Introduction to POS Tagging (Part 6 - Perceptron Tagger)
(Kristopher Kyle - Updated 2021-05-21)
In this tutorial, we will work with the Perceptron Tagger, which can approach state of the art accuracy, trains and tags quickly, and is reasonably simple. The original creator of this implementation (Mathew Honnibal, who created Spacy, wrote up a nice explanation of how the Perceptron Tagger works back in 2013.
The TLDR version is that a perceptron is a very simple neural net (see more in-depth explanations here and here).
In this tutorial, we will:
- briefly discuss some features of the tagger
- format our data for use with the tagger
- test a version with a very simple feature set (the same one we used in Tutorial 5)
- test a version with a rich feature set
- add a sentence and word tokenizer to create a fully functional POS tagger
All data for this tutorial can be downloaded here.
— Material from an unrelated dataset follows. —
Relaxed structures: Immm RbO(011) on Fm-3m GeTe(110)

4 cells of RbO(011) on 3 of GeTe(110), with [100] along [1-10]; the film is strained by +1.5% and −3.1% in the plane and +1.0% along its normal. The learned potential PET-MAD placed the film on the substrate, for up to three pairs of terminations. DFT then relaxed up to 6 Å on each side of the interface, with the rest of the substrate held and the rest of the film rigid, and the same atoms of each slab alone.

In order to follow along with the tutorial, you will want to unzip the folder, create a new .py file in it (e.g., “part_6.py”), and set your working directory.
Getting data ready
Perceptron Tagger
Features
Two versions of the Perceptron Tagger program are included in the downloaded folder. The versions are identical except for the feature set. The simple version, which includes all of the features from tutorial 5 is included below. As we can see from the lines that are commented out, we can add a lot more features. Note that this function is embedded inside the PerceptronTagger() class - it is included below for illustrative purposes.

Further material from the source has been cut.